When the line with "Pd 0 3.451 8.004" appears below, start repeating lines exactly, and keep going through the line with "Co 1.789 2.27 6.519"; add nothing outside that span.

Stored data entries:
══════════

Relaxed structures: Co2Pd2Ni5

Films of Co2Pd2Ni5 with (100) faces were cut to different thicknesses. Each has the bulk's composition, and bare surfaces. Indices refer to the conventional cell of the ordered crystal (C2/m). The in-plane lattice was held at the bulk's, and all atoms relaxed.

Co2Pd2Ni5 (C2/m), spin-polarized, relaxed in PBEsol:
{"group": "C2/m", "cell": {"a": 10.785, "b": 3.55, "c": 5.658, "beta": 108.33}, "sites": [["Co", "4i", 0.2254, 0, 0.3325], ["Ni", "2a", 0, 0, 0], ["Ni", "4i", 0.1197, 0, 0.6744], ["Ni", "4i", 0.1717, 0.5, 0.9979], ["Pd", "4i", 0.0573, 0.5, 0.3275]]}

The (100) surface of Co2Pd2Ni5 (C2/m), 5.1 Å film, spin-polarized, relaxed in PBEsol:
9
Lattice="3.5505 0 0 0 5.658 0 0 0 17.6166" pbc="T T F"
Co 1.775 2.418 6.598
Ni 0 1.049 7.26
Ni 1.775 5.17 7.704
Pd 0 3.451 8.004
Ni 1.775 1.695 8.808
Pd 0 5.596 9.613
Ni 1.775 3.877 9.913
Ni 0 2.341 10.357
Co 1.775 0.972 11.019

The (100) surface of Co2Pd2Ni5 (C2/m), 5.1 Å film, spin-polarized, relaxed in r2SCAN:
9
Lattice="3.5787 0 0 0 5.6579 0 0 0 17.6166" pbc="T T F"
Co 1.789 2.27 6.519
Ni 0 0.966 7.311
Ni 1.789 5.191 7.775
Pd 0 3.466 7.896
Ni 1.789 1.695 8.808
Pd 0 5.582 9.721
Ni 1.789 3.857 9.842
Ni 0 2.424 10.306
Co 1.789 1.12 11.098

The (100) surface of Co2Pd2Ni5 (C2/m), 10.2 Å film, spin-polarized, relaxed in PBEsol:
18
Lattice="3.5505 0 0 0 5.658 0 0 0 22.7365" pbc="T T F"
Co 1.775 2.523 6.636
Ni 0 1.111 7.185
Ni 1.775 5.161 7.61
Pd 0 3.421 8.093
Ni 1.775 1.717 8.858
Pd 0 0.004 9.419
Ni 1.775 3.936 10.019
Ni 0 2.296 10.561
Co 1.775 0.594 11.107
Co 0 4.491 11.629
Ni 1.775 2.789 12.175
Ni 0 1.149 12.718
Pd 1.775 5.081 13.317
Ni 0 3.368 13.878
Pd 1.775 1.663 14.644
Ni 0 5.582 15.126
Ni 1.775 3.974 15.552
Co 0 2.562 16.101

The (100) surface of Co2Pd2Ni5 (C2/m), 10.2 Å film, spin-polarized, relaxed in r2SCAN:
18
Lattice="3.5787 0 0 0 5.6579 0 0 0 22.7365" pbc="T T F"
Co 1.789 2.435 6.536
Ni 0 1.043 7.154
Ni 1.789 5.175 7.594
Pd 0 3.406 8.012
Ni 1.789 1.703 8.828
Pd 0 5.64 9.417
Ni 1.789 3.919 9.984
Ni 0 2.293 10.548
Co 1.789 0.607 11.109
Co 0 4.478 11.627
Ni 1.789 2.792 12.188
Ni 0 1.166 12.752
Pd 1.789 5.103 13.32
Ni 0 3.382 13.908
Pd 1.789 1.679 14.725
Ni 0 5.568 15.143
Ni 1.789 4.042 15.582
Co 0 2.65 16.2

The (100) surface of Co2Pd2Ni5 (C2/m), 15.4 Å film, spin-polarized, relaxed in PBEsol:
27
Lattice="3.5505 0 0 0 5.658 0 0 0 27.8563" pbc="T T F"
Co 1.775 2.521 6.637
Ni 0 1.106 7.188
Ni 1.775 5.163 7.608
Pd 0 3.42 8.088
Ni 1.775 1.71 8.858
Pd 0 0 9.426
Ni 1.775 3.94 10.01
Ni 0 2.3 10.548
Co 1.775 0.577 11.127
Co 0 4.493 11.638
Ni 1.775 2.8 12.154
Ni 0 1.147 12.692
Pd 1.775 5.047 13.351
Ni 0 3.39 13.928
Pd 1.775 1.733 14.505
Ni 0 5.633 15.164
Ni 1.775 3.98 15.702
Co 0 2.286 16.218
Co 1.775 0.545 16.729
Ni 0 4.48 17.308
Ni 1.775 2.84 17.847
Pd 0 1.122 18.431
Ni 1.775 5.069 18.998
Pd 0 3.36 19.768
Ni 1.775 1.617 20.248
Ni 0 0.015 20.668
Co 1.775 4.259 21.219

The (100) surface of Co2Pd2Ni5 (C2/m), 15.4 Å film, spin-polarized, relaxed in r2SCAN:
27
Lattice="3.5787 0 0 0 5.6579 0 0 0 27.8563" pbc="T T F"
Co 1.789 2.409 6.519
Ni 0 1.018 7.131
Ni 1.789 5.159 7.564
Pd 0 3.387 7.987
Ni 1.789 1.683 8.812
Pd 0 5.622 9.394
Ni 1.789 3.91 9.942
Ni 0 2.279 10.506
Co 1.789 0.566 11.099
Co 0 4.479 11.614
Ni 1.789 2.791 12.134
Ni 0 1.149 12.671
Pd 1.789 5.043 13.347
Ni 0 3.39 13.928
Pd 1.789 1.737 14.509
Ni 0 5.631 15.186
Ni 1.789 3.989 15.722
Co 0 2.301 16.242
Co 1.789 0.555 16.757
Ni 0 4.5 17.351
Ni 1.789 2.87 17.914
Pd 0 1.157 18.462
Ni 1.789 5.096 19.044
Pd 0 3.393 19.869
Ni 1.789 1.621 20.292
Ni 0 0.103 20.726
Co 1.789 4.37 21.338

The (100) surface of Co2Pd2Ni5 (C2/m), 20.5 Å film, spin-polarized, relaxed in PBEsol:
36
Lattice="3.5505 0 0 0 5.658 0 0 0 32.9761" pbc="T T F"
Co 1.775 2.52 6.642
Ni 0 1.107 7.192
Ni 1.775 5.163 7.612
Pd 0 3.422 8.092
Ni 1.775 1.713 8.863
Pd 0 0.001 9.429
Ni 1.775 3.941 10.013
Ni 0 2.301 10.551
Co 1.775 0.578 11.128
Co 0 4.493 11.641
Ni 1.775 2.798 12.16
Ni 0 1.148 12.695
Pd 1.775 5.047 13.349
Ni 0 3.389 13.931
Pd 1.775 1.732 14.511
Ni 0 5.639 15.155
Ni 1.775 3.982 15.69
Co 0 2.27 16.238
Co 1.775 0.547 16.738
Ni 0 4.492 17.286
Ni 1.775 2.836 17.822
Pd 0 1.085 18.465
Ni 1.775 5.086 19.045
Pd 0 3.428 19.627
Ni 1.775 1.669 20.281
Ni 0 0.018 20.816
Co 1.775 3.982 21.335
Co 0 2.239 21.848
Ni 1.775 0.516 22.425
Ni 0 4.534 22.963
Pd 1.775 2.815 23.548
Ni 0 1.104 24.113
Pd 1.775 5.053 24.884
Ni 0 3.311 25.364
Ni 1.775 1.71 25.784
Co 0 0.296 26.334

The (100) surface of Co2Pd2Ni5 (C2/m), 20.5 Å film, spin-polarized, relaxed in r2SCAN:
36
Lattice="3.5787 0 0 0 5.6579 0 0 0 32.9761" pbc="T T F"
Co 1.789 2.397 6.489
Ni 0 1.007 7.102
Ni 1.789 5.145 7.539
Pd 0 3.375 7.956
Ni 1.789 1.672 8.782
Pd 0 5.61 9.367
Ni 1.789 3.897 9.914
Ni 0 2.268 10.477
Co 1.789 0.559 11.067
Co 0 4.465 11.589
Ni 1.789 2.777 12.108
Ni 0 1.137 12.646
Pd 1.789 5.031 13.315
Ni 0 3.376 13.909
Pd 1.789 1.72 14.487
Ni 0 5.627 15.143
Ni 1.789 3.976 15.678
Co 0 2.263 16.234
Co 1.789 0.553 16.742
Ni 0 4.499 17.298
Ni 1.789 2.848 17.833
Pd 0 1.096 18.489
Ni 1.789 5.098 19.067
Pd 0 3.444 19.661
Ni 1.789 1.679 20.33
Ni 0 0.04 20.868
Co 1.789 4.01 21.387
Co 0 2.258 21.909
Ni 1.789 0.549 22.499
Ni 0 4.577 23.062
Pd 1.789 2.865 23.61
Ni 0 1.145 24.194
Pd 1.789 5.1 25.02
Ni 0 3.329 25.437
Ni 1.789 1.81 25.874
Co 0 0.42 26.488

══════════

# THE ANSWER
Pd 0 3.451 8.004
Ni 1.775 1.695 8.808
Pd 0 5.596 9.613
Ni 1.775 3.877 9.913
Ni 0 2.341 10.357
Co 1.775 0.972 11.019

The (100) surface of Co2Pd2Ni5 (C2/m), 5.1 Å film, spin-polarized, relaxed in r2SCAN:
9
Lattice="3.5787 0 0 0 5.6579 0 0 0 17.6166" pbc="T T F"
Co 1.789 2.27 6.519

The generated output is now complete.